For the majority of consumers, purchasing a property will be the single largest investment they will ever make.
“However,” says Adrian Goslett, CEO of RE/MAX of Southern Africa, “that doesn’t always mean that it will be the best investment they will ever make. Making sure that it is the best investment will take some time and research.”
According to the most recent data from Absa, the average nominal value of a medium-sized home is around R1 064 900. This means that even buying an average family home within the middle segment of the property market will be a rather significant investment for most buyers.
“Purchasing a property is more than just finding a place to live for the next few years, especially if buyers view property as the long term investment that it is and look beyond their current lifestyle criteria when deciding which home to buy,” says Goslett. “How the buyer goes about selecting their property, maintaining it, improvements they make, how long they keep it and how they manage the bond through which the home is financed are all factors that determine whether the home will be their best investment.”
He adds that owning a home and eventually paying off the home loan will allow the homeowner and their descendants to live on the property for just the costs of maintaining and running the home. Considering that, on average, a bond repayment is between 20% and 30% of the buyers monthly expenses, paying off a bond will free up a substantial amount of money each month that the homeowner can use to invest in other ways, such as retirement planning.
“Additionally, the property’s value will appreciate over the years creating equity, which is the amount by which the property value exceeds the outstanding debt. This money can be used for any range of things from consolidating debt or paying for university fees to raising money to start a business, the options are endless. This way the property is much more than just a roof over the homeowners head, it’s a foundation and building block towards financial independence,” says Goslett.
He notes that the initial step towards making a good property investment is selecting the right property from the outset. “A property that is situated in an area with good potential and that is purchased at a fair market price has the potential of becoming an excellent investment over time. Essentially these are two of the main elements that should ensure solid appreciation in value over the long term. This does mean that the homebuyer will need to research the area in which the home is located to find out whether there are any future development plans for the area, along with looking at predictions for future capital growth of properties and carefully considering prices of other properties in the area to ensure they buy the property for a good price,” says Goslett.

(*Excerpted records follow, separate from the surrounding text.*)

First-principles data

[DFT (PBEsol)] Ru (ruthenium), slab cut parallel to the (001) plane, slab thickness of about 9 Å: lattice constant a = 2.666 Å, mean distance to the nearest neighbour = 2.608 Å, height between the outermost atoms = 7.371 Å
[DFT (PBEsol)] Ge2BiSb3Te8 in P1, Mg substituting for Sb (next to 3 Sb and 3 Te), 1 in 6: lattice constant a = 4.190 Å, lattice constant b = 7.289 Å, lattice constant c = 13.58 Å, mean distance from the doped site to its 6 nearest neighbours = 3.001 Å, change in volume per atom = -0.541 %
[DFT (r2SCAN)] Ge2Si3 in C2/m: lattice constant a = 20.28 Å, lattice constant b = 3.910 Å, lattice constant c = 5.519 Å, β of the conventional cell = 105.8 °
[DFT (PBEsol)] TaNbAsP in Imm2: lattice constant a = 3.358 Å, lattice constant b = 3.388 Å, lattice constant c = 11.46 Å, density = 9.674 g/cm³, mean distance to the nearest neighbour = 2.539 Å, shortest distance between two atoms = 2.510 Å
[DFT (PBEsol)] W6RhPt in P4/mmm, substitutional Zn impurity at the Pt site (Zn_Pt), 1 out of 4: lattice constant a = 3.944 Å, lattice constant c = 7.851 Å, mean distance from the doped site to its 12 nearest neighbours = 2.779 Å, change in volume per atom = -0.262 %
[DFT (PBE)] Ga5P2As2Sb in Cm, substitutional Zn impurity at the Ga site (Zn_Ga) (next to 3 P and 1 Sb), 1 out of 15: lattice constant a = 6.987 Å, lattice constant b = 4.037 Å, lattice constant c = 16.87 Å, mean distance from the doped site to its 4 nearest neighbours = 2.490 Å, change in volume per atom = -0.802 %
[DFT (PBE)] In3Al3As5Sb in Cm, substitutional Zn impurity at the Al site (Zn_Al) (site 3 of 3), dopant: Zn, 16.7%: lattice constant a = 14.09 Å, lattice constant b = 4.239 Å, lattice constant c = 12.17 Å, mean distance from the doped site to its 4 nearest neighbours = 2.511 Å, change in volume per atom = -0.229 %
[DFT (PBEsol)] Al5P4As in I-4: lattice constant a = 8.714 Å, lattice constant c = 5.512 Å, density = 2.648 g/cm³, mean distance to the nearest neighbour = 2.377 Å, shortest distance between two atoms = 2.369 Å
[DFT (PBEsol)] ZrHfO4 in P-4m2: lattice constant a = 3.569 Å, lattice constant c = 5.154 Å
[DFT (r2SCAN)] MoSiC2 in P3m1, Nb substituting for Mo, 5.56% Nb: lattice constant a = 3.116 Å, lattice constant c = 5.543 Å, mean distance from the doped site to its 4 nearest neighbours = 2.102 Å, change in volume per atom = 0.299 %
[DFT (PBEsol)] SnSiO4 in P2: lattice constant a = 5.739 Å, lattice constant b = 5.274 Å, lattice constant c = 8.401 Å
[DFT (r2SCAN)] Ga3AlAs4 in P-42m, substitutional Ge impurity at the Ga site (Ge_Ga) (site 2 of 2), -1.2% (001) epitaxial strain, dopant fraction 1/12: lattice constant a = 5.612 Å, lattice constant c = 5.762 Å, mean distance from the doped site to its 4 nearest neighbours = 2.506 Å, change in volume per atom = 0.731 %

He notes that homeowners aren’t solely restricted to waiting for the natural capital appreciation of the property. “There are various ways in which homeowners can increase the value of the property or find ways to generate an income from their property. This can be done by acquiring business rights on the property or converting the property into a guesthouse or a nursery school. Alternatively adding another room, bathroom or building a granny flat that could be rented out can all increase the property’s value. These ideas would require further homework, as the buyer would need to check the title deed and the current zoning of the property, and perhaps speak to a number of experts such as builders or town planners to pinpoint the possibilities. But remember, each area has a ceiling price, and renovations, if not appropriate for the area, may not add value at all,” Goslett explains.

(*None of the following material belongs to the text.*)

DFT results

low-density a-InGaZnO₄ model with ρ = 4.75 g·cm⁻³, Ga atom (neighbours O at 1.79, 1.85 and 1.93 Å; nearest metal Zn at 2.92 Å; 1.85 Å from the defect) with the most spin in its sphere at an O vacancy (charge +1; the missing O was bonded to 1 In and 2 Ga; nearest metals Ga at 1.9 Å, In at 2.2 Å, Ga at 2.6 Å, Zn at 3.2 Å and Zn at 3.3 Å) by HSE06 on r²SCAN geometries (remark: a learned potential made the glass; this form is never the stable one in HSE06) -> s-channel spin population in the atom's projector augmented-wave sphere 0.060 electrons, p-orbital spin population in the atom's PAW sphere 0.073 electrons, d-orbital spin population in the atom's PAW sphere 0.015 electrons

He notes that another vital factor that impacts whether or not a property will become a good investment is the length of time that the homeowner holds onto the property. “Often homebuyers purchase a home and stay there for only a few years. While there may be some appreciation in value over this period, it will obviously not be as much as if they had to keep the home for between 15 and 20 years, which would also allow them to possibly pay off the bond and reap the full benefit of selling the home,” says Goslett.
Correctly managing the bond and making intelligent choices around the repayments can prove pivotal in the home’s investment return. “A large portion, if not the bulk of the repayment, will be towards interest so the capital amount takes years to reduce,” says Goslett. “That is, unless the homeowner decides to pay more than the minimum required payment. Essentially, if the home is sold within a few years, only the interest has been paid and very little money has gone towards reducing the actual bond amount. As a result, any profit that could be made from selling the home is dramatically reduced. Paying just R300 extra into the bond each month will save a fortune on interest and take years of the term of the loan.”
Selecting the correct home that has good prospects for future capital value appreciation, carrying out on-going maintenance on the property, making intelligent property improvements and managing your home loan in the right manner, will all go towards ensuring that a homebuyer’s biggest investment is also their best investment,” concludes Goslett.